Talk to a leftist, and you will likely find within them an ideal, a mental image of how we all should be - which means in practice that they would like to force you to be the way they would like you to be.

For an individualist, on the other hand, there is an inherent contradiction to such a stance. An individualist knows that we are all different. In fact, an individualist loves the idea that we are all different. That is the big idea, after all. There would be no individualism without our differences.

It is this fundamental premise that requires the individualist, even a grumpy and judgmental individualist, even an idealistic individualist, to be more accepting of the differences he or she sees in others. It is a structural necessity.

An idealistic individualist has to struggle with the contradictions and conflicts between his or her ideal, and the premise of individualism. There are limits to how un-accepting of differences an individualist can be.

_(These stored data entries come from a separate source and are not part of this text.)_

Simulation summary

According to PBEsol, LiMgFeO3 (Imm2) (remark: doubtful: it relaxed to a cell whose proportions differ from the given one's by over 8%) has a reciprocal of the direction-averaged inverse hole effective mass of 1.539 m0 and a maximum local spin moment of 3.807 μ_B. According to r2SCAN, CdBe<sub>3</sub>S<sub>3</sub>Se (Pmm2, orthorhombic) has a heat of formation of -0.99 eV per atom. At the vdW-DF2 level, MoF<sub>6</sub> (P-31m, trigonal) shows a computed band gap of 3.67 eV. At the MS2 level, RuCuAl<sub>4</sub> (C2/m, monoclinic) shows a DOS within ~0.2 eV of E<sub>F</sub> of 0.216 states/eV per atom. According to PBEsol, RuIrCo (P3m1, trigonal) (under 8 GPa) has a (V − V<sub>0</sub>)/V<sub>0</sub> of -2.425 %. According to HISS, Ti<sub>2</sub>TaV<sub>3</sub>C<sub>4</sub> (P-3m1, trigonal) (under 4 GPa) (remark: doubtful: the cell isn't fully relaxed) has a magnetization M of 0.30 μB per atom. At the r2SCAN level, ZnSnSb<sub>2</sub> (I-42d, tetragonal) (+1.6% strain applied along the [110] axis) shows a mean transverse normal strain of -0.393 %. At the CHGNet 0.3.0 (machine-learned potential) level, M-Nb2O5 (I4/mmm) (+2% uniaxial strain along [110]) shows a total energy per atom referenced to zero strain of 3.795 meV per atom and a stress along the uniaxial loading direction (positive for tension) of 3.967 GPa. According to PBEsol+DMFT, InPd<sub>4</sub>BiSb<sub>2</sub> (P1, triclinic) has a computed band gap of 0.00 eV. According to r2SCAN, AlAsO<sub>4</sub> (C222<sub>1</sub>, orthorhombic) has a computed minimum direct band gap of 4.867 eV. At the HSE06 level, MgCd<sub>2</sub>ZnS<sub>4</sub> (P-42m, tetragonal) (fixed MgCd<sub>2</sub>ZnSe<sub>4</sub> cell) shows a computed minimum direct band gap of 2.363 eV. At the WC level, B1 RbF (-1% strain applied along the [001] axis) shows a CBM effective mass of 0.47 m0. At the mBJ level, Zn<sub>2</sub>Ga<sub>3</sub>AlO<sub>8</sub> (R-3m, rhombohedral) (remark: doubtful) shows a reciprocal of the direction-averaged inverse hole effective mass of 2.337 m0. According to vdW-DF2, InCo<sub>4</sub>NiSe<sub>8</sub> (F-43m, cubic) has a mean atomic volume of 21.1 Å3/atom. According to LDA, HfTiN (P4/nmm, tetragonal) has a DOS within ~0.2 eV of E<sub>F</sub> of 0.532 states/eV per atom. At the HSE06 level, CoPt<sub>3</sub>Al<sub>12</sub> (P4/mmm, tetragonal) (-2.25% biaxial strain in (001), no Poisson relaxation) shows a DOS within ~0.4 eV of E<sub>F</sub> of 0.294 states/eV per atom.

Simulation summary

We ran r²SCAN on yttrium-site barium (Ba<sub>Y</sub>) in tetragonal YGaAl<sub>6</sub>N<sub>8</sub> (P-42m) (1 in 4) and found that its M<sub>tot</sub> per cell is 1 μ_B and its largest local spin magnetic moment μ<sub>spin</sub> is 0.157 μ_B.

1. Pt2CuGa (No. 47): HSE06 computed E_gap 0.00 eV
2. NaLi2BrI2 (No. 139): r²SCANh computed E_gap 5.35 eV
3. Li2RhIn (F-43m): LDA computed E_gap 0.00 eV
4. BeZn3Cd2S4Se2 (No. 1): HSE06 computed E_gap 2.82 eV
5. Ba4Zr3PbO12 (Im-3m), -0.8% uniaxial strain along [111]: r²SCANh (remark: doubtful: the step to a band edge, which was taken from another method's bands, may not hold here) computed E_gap 3.79 eV
6. Nb3WS8 (No. 160): PBEsol+SOC computed E_gap 0.00 eV
7. Cd4ZnSe2Te3 (No. 160), with the lattice vectors of Hg4ZnSe2Te3: LDA (remark: doubtful: the gap is so narrow that the bands may be crossed or inverted) computed E_gap 0.03 eV
8. ε-TiO, (0001)-plane biaxial strain: +4.5%: WC computed E_gap 0.00 eV
9. Zn5HgS2Te4 (No. 156): LDA computed E_gap 0.00 eV
10. Mg4Cu2In (No. 166): HSE06 computed E_gap 0.00 eV
11. Na2YBiTe4 (P2/m), -2% biaxial strain in the (100) plane: HSE06 computed E_gap 2.04 eV
12. PtRh (No. 123): HSE06 computed E_gap 0.00 eV
13. Be2ZnHgS4 (P-42m), -1% biaxial strain in the (001) plane: HSE06 computed E_gap 2.95 eV
14. cubic perovskite SrFeO3 (No. 221), under uniaxial strain of +4.5% in the [001] direction: HSE06 computed E_gap 0.00 eV; vs expt.: SrFeO3 (Pm-3m): band gap 0.0 eV (film, ellipsometry)
15. YZn3P3 (No. 194): r²SCAN+rVV10 computed E_gap 0.39 eV
16. LiCuAl2Se4 (I-4): LC-ωPBE computed E_gap 7.84 eV
17. SrAs2Se2S2 (P1): HSE06 computed E_gap 1.90 eV
18. Ag2InBS4 (I-4): DD-r²SCANH computed E_gap 2.41 eV
19. Mn2CoGa (No. 216), (111)-plane biaxial strain: +2.4%: LAK computed E_gap 0.00 eV; vs expt.: unstrained Mn2CoGa (F-43m): band gap 0 eV (metallic, no gap)
20. Sc2NiAl (No. 123), with the lattice vectors of Sc2NiIn: PBEsol computed E_gap 0.00 eV
21. Si2Sn (No. 129): HSE06 computed E_gap 0.00 eV
22. NaIrS2 (P-3m1): GW (G₀W₀@HSE06) computed E_gap 2.40 eV
23. Na2ZnGeS3Te (No. 8): DD-r²SCANH computed E_gap 2.31 eV
24. CdTe, shear strain of +2.25% between the [110] and [001] directions: HSE06 computed E_gap 1.46 eV; vs expt.: unstrained CdTe (F-43m): band gap 1.5 eV (bulk)
25. RbLiZnSe2 (No. 119): HSE06 computed E_gap 2.94 eV
26. VAu3 (No. 166): HSEsol computed E_gap 0.00 eV
27. PtNiGe2Si2 (No. 166): HSE06 computed E_gap 0.00 eV
28. HfTiNbC3 (I4mm): HSE06 computed E_gap 0.00 eV
29. Sb4Se3 (No. 62), at a pressure of 1 GPa: rVV10 computed E_gap 0.62 eV
30. TiPtZn (No. 63): HSE06 computed E_gap 0.00 eV
31. ZrRu2Zn (No. 123): BEEF-vdW computed E_gap 0.00 eV
32. InAl5PAs5 (Pmm2), at 4 GPa: DD-r²SCANH computed E_gap 2.05 eV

Notice that I do not use the word tolerance here. Tolerance means putting up with something that is repugnant or antithetical to one's values. A conservative is not likely to be tolerant of a terrorist, or a traitor, or a criminal. But a conservative is likely to be more accepting of the wide range of behavior that human nature propagates, for better or worse.

An individualist does not need the world to conform to his or her image in order to be happy. An individualist knows that individuals grow and change at their own pace, and in ways that are unique, and that the course of a life is a creative process - often a very messy creative process.

For an individualist, society is not a singular phenomenon that can be shaped and molded by men into some optimally functioning whole. Society is a group of individuals being sociable with each other. When done with grace and a sense of self-responsibility, this can be a nice thing; when done with rudeness and a sense of entitlement, not so nice.

An individualist does not particularly care about "the poor", or "blacks", or "gays", or "farmers", or "teachers" - because these are categories; groupings of ideas. These categories work for the collectivist who seeks to mold society into a particular configuration: "You blacks, over there, we will help you in this way; teachers, over there, this is the help that you will receive..." etc.

These categories are not real people, they are diagrams on a flow chart. They are the core of Democrat Identity Politics - over which Hillary and Obama are tearing each other to shreds. He is not an individual man running for president on his own character, vision, and experience, he is The Black Candidate; she is not an individual woman running for president on her own character, vision, and experience, she is The Female Candidate.

The compassion and acceptance of the individualist is toward the real people in his or her life, and the real people toward whom he seeks to engage with or help. And when he or she does seek to help someone, it is more personal.

The great strength of heart of the conservative is that, as an individual, caring for other individuals, he or she is caring for actual human beings. People are not an abstraction, they are real flesh and blood; as different as can be, but with qualities that we can recognize in ourselves.

The individualist is more accepting, more compassionate, more forgiving, because humanity is not a concept; it is the living, breathing person right there. And that person has a unique value all his own.